What you are asked to do
Go to the line in the entries below that holds "Molybdenum on the" and repeat exactly from there through the line that holds "Sb substituting for", inclusive.

START Input data

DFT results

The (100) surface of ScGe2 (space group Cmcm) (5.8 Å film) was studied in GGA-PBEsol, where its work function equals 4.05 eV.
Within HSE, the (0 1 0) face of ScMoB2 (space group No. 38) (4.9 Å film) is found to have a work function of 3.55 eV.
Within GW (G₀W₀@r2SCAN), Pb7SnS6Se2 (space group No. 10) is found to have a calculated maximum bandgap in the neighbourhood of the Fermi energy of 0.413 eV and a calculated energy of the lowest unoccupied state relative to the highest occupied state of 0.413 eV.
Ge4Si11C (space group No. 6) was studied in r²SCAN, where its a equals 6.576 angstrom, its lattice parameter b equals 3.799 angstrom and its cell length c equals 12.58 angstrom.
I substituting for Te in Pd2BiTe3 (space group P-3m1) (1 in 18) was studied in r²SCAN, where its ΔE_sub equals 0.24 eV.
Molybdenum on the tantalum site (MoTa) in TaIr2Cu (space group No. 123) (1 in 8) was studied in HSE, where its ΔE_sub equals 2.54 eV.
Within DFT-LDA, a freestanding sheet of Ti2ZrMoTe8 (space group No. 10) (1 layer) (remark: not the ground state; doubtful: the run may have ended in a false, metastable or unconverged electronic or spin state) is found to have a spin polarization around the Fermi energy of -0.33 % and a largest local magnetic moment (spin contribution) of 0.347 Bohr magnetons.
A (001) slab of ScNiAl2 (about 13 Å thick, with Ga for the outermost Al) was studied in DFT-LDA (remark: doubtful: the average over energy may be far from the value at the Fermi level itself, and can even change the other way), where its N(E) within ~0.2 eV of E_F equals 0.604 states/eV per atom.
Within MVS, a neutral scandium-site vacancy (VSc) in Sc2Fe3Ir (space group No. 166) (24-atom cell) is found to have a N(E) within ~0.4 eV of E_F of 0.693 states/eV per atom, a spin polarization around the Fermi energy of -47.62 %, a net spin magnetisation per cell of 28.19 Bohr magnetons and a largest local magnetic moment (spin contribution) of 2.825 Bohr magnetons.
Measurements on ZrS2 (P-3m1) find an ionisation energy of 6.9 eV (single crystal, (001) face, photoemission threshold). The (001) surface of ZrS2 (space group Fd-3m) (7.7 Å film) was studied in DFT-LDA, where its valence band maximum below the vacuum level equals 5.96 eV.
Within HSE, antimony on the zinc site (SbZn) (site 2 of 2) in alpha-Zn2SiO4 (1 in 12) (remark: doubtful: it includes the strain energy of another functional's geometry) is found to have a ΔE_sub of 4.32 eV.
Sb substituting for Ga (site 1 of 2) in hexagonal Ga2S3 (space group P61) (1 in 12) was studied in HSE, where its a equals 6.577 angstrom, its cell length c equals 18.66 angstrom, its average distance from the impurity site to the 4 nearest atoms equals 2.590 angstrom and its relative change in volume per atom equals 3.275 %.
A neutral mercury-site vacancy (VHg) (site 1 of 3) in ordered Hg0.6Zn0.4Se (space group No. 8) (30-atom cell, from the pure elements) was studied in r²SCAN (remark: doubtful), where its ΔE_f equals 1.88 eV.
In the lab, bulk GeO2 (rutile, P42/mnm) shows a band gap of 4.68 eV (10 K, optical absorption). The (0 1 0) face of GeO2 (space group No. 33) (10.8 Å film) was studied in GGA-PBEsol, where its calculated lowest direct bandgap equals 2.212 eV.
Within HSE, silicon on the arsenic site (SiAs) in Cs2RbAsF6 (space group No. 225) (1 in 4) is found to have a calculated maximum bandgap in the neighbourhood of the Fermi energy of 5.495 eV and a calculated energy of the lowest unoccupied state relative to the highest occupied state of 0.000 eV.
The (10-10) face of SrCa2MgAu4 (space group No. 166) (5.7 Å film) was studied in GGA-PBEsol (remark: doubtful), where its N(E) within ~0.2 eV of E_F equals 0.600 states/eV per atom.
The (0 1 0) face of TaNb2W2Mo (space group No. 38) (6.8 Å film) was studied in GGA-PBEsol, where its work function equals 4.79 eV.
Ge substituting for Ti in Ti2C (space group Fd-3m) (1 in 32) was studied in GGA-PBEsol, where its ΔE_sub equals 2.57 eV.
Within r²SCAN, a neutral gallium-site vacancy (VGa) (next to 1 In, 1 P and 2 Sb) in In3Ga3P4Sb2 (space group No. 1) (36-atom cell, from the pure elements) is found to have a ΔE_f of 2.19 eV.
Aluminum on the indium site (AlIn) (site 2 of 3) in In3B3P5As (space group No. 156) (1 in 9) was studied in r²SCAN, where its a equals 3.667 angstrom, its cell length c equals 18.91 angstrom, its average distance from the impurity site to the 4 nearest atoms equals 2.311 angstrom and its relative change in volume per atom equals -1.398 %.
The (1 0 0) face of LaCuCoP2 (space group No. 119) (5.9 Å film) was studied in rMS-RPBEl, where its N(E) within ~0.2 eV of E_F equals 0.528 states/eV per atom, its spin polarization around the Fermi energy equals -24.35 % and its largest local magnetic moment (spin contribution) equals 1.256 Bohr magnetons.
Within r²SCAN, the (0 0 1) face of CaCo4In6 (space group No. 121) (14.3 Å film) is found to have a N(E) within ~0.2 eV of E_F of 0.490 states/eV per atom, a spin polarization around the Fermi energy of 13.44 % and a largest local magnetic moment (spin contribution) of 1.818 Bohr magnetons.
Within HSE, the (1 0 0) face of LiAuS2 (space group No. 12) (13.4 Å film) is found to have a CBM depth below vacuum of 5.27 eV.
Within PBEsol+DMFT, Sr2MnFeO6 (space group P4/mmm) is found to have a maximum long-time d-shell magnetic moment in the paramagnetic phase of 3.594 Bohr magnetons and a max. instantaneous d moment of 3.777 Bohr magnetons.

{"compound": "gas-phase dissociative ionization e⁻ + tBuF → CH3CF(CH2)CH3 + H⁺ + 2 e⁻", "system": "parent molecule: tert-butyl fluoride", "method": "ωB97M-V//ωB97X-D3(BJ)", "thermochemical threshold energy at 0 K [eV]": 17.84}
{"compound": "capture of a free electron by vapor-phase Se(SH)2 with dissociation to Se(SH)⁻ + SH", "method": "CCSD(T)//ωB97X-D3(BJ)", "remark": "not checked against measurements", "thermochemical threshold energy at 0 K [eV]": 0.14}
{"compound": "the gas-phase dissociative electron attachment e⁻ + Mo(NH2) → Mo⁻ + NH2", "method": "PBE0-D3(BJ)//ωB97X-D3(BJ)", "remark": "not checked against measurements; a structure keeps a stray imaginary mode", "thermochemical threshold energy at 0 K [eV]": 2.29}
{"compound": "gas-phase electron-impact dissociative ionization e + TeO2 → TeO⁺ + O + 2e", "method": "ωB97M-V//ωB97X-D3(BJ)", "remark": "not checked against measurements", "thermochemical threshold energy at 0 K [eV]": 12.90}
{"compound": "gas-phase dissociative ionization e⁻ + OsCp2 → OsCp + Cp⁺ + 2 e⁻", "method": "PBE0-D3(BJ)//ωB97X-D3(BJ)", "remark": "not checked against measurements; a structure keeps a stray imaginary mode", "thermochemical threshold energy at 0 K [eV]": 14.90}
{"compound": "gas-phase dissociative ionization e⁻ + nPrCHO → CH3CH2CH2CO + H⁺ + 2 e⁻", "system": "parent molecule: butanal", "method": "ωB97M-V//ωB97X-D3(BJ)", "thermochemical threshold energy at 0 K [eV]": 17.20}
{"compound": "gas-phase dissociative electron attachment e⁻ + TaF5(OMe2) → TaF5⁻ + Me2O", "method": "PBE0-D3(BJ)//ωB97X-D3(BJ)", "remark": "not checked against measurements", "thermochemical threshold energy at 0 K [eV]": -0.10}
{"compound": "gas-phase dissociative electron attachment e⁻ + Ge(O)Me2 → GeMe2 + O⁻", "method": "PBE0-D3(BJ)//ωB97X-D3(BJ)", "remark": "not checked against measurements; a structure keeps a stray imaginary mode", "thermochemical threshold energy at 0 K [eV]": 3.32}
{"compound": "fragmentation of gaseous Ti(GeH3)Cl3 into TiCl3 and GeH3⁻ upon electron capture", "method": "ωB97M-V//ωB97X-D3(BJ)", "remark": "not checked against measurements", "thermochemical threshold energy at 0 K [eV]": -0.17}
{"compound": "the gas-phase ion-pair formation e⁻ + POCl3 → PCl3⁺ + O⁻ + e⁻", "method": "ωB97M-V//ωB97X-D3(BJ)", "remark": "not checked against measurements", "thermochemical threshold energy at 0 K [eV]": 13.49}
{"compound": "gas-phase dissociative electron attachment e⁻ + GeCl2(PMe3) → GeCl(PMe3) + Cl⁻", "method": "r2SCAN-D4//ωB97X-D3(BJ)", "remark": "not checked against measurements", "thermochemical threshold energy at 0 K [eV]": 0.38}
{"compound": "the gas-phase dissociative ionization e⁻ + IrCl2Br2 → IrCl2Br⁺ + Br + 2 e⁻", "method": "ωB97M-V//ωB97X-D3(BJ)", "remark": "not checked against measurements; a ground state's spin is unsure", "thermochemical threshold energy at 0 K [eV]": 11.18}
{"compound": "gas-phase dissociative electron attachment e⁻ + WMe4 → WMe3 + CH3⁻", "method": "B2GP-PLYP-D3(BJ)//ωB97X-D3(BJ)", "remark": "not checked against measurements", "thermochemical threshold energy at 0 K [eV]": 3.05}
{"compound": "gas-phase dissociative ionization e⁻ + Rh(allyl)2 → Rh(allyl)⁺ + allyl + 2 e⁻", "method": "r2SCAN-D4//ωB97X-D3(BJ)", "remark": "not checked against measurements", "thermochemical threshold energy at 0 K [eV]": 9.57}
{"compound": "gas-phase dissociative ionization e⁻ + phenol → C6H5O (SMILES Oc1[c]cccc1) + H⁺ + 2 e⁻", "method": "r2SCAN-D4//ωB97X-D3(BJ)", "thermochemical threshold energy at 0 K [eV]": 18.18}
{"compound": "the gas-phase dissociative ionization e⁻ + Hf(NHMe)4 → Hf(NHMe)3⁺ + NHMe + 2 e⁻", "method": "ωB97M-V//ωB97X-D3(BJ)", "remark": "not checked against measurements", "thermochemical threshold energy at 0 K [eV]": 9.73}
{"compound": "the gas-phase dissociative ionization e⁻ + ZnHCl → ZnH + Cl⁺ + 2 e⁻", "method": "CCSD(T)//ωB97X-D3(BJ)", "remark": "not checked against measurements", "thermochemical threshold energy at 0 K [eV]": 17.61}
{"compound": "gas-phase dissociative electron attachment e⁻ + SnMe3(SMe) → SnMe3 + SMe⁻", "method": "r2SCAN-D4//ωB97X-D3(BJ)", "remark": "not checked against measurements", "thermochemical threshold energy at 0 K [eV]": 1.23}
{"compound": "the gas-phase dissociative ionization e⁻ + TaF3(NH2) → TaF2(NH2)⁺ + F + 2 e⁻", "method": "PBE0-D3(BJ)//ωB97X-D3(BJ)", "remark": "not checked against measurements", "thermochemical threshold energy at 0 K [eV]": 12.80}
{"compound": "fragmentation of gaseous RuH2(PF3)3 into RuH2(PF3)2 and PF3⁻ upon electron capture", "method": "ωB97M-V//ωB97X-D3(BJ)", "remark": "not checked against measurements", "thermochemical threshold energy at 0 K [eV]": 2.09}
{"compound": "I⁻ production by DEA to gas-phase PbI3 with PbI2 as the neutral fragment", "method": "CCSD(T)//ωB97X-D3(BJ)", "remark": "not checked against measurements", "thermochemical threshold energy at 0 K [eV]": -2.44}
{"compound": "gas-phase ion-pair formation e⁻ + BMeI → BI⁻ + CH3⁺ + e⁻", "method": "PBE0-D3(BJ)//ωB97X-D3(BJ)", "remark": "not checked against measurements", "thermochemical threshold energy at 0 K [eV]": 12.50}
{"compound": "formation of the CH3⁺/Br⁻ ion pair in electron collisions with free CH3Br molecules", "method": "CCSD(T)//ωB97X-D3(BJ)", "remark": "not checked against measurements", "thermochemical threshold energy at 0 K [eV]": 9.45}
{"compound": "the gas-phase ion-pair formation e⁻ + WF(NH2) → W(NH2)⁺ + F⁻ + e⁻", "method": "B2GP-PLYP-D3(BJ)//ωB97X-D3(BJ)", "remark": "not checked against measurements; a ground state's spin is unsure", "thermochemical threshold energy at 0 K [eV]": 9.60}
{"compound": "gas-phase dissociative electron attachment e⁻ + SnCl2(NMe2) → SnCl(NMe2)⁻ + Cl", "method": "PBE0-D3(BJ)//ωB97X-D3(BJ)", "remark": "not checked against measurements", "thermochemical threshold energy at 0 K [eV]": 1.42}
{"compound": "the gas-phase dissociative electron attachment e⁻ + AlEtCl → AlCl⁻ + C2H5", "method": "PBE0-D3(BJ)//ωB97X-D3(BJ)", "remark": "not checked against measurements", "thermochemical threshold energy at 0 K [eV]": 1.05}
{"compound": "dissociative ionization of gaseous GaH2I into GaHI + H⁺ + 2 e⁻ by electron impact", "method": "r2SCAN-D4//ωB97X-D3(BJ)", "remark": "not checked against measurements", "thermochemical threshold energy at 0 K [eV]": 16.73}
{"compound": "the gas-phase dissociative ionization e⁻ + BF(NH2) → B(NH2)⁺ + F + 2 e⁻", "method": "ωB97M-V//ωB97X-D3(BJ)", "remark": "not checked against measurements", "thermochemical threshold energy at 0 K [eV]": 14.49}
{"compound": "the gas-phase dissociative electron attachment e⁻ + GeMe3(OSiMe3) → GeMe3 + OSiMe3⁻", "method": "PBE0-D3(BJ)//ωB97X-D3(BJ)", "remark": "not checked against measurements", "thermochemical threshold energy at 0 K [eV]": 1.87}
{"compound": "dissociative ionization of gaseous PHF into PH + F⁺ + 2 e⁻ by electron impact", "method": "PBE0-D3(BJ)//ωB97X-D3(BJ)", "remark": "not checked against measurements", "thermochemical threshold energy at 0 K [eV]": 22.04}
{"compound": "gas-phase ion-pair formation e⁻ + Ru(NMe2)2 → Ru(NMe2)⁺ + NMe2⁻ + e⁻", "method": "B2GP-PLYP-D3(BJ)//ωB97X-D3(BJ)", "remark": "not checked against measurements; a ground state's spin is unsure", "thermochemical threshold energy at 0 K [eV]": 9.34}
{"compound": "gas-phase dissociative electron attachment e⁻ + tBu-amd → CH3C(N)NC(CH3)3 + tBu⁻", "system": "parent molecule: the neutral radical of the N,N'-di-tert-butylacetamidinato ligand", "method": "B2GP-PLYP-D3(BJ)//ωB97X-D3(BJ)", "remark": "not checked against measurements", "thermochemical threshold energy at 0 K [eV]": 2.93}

END Input data

Written solution
Molybdenum on the tantalum site (MoTa) in TaIr2Cu (space group No. 123) (1 in 8) was studied in HSE, where its ΔE_sub equals 2.54 eV.
Within DFT-LDA, a freestanding sheet of Ti2ZrMoTe8 (space group No. 10) (1 layer) (remark: not the ground state; doubtful: the run may have ended in a false, metastable or unconverged electronic or spin state) is found to have a spin polarization around the Fermi energy of -0.33 % and a largest local magnetic moment (spin contribution) of 0.347 Bohr magnetons.
A (001) slab of ScNiAl2 (about 13 Å thick, with Ga for the outermost Al) was studied in DFT-LDA (remark: doubtful: the average over energy may be far from the value at the Fermi level itself, and can even change the other way), where its N(E) within ~0.2 eV of E_F equals 0.604 states/eV per atom.
Within MVS, a neutral scandium-site vacancy (VSc) in Sc2Fe3Ir (space group No. 166) (24-atom cell) is found to have a N(E) within ~0.4 eV of E_F of 0.693 states/eV per atom, a spin polarization around the Fermi energy of -47.62 %, a net spin magnetisation per cell of 28.19 Bohr magnetons and a largest local magnetic moment (spin contribution) of 2.825 Bohr magnetons.
Measurements on ZrS2 (P-3m1) find an ionisation energy of 6.9 eV (single crystal, (001) face, photoemission threshold). The (001) surface of ZrS2 (space group Fd-3m) (7.7 Å film) was studied in DFT-LDA, where its valence band maximum below the vacuum level equals 5.96 eV.
Within HSE, antimony on the zinc site (SbZn) (site 2 of 2) in alpha-Zn2SiO4 (1 in 12) (remark: doubtful: it includes the strain energy of another functional's geometry) is found to have a ΔE_sub of 4.32 eV.
Sb substituting for Ga (site 1 of 2) in hexagonal Ga2S3 (space group P61) (1 in 12) was studied in HSE, where its a equals 6.577 angstrom, its cell length c equals 18.66 angstrom, its average distance from the impurity site to the 4 nearest atoms equals 2.590 angstrom and its relative change in volume per atom equals 3.275 %.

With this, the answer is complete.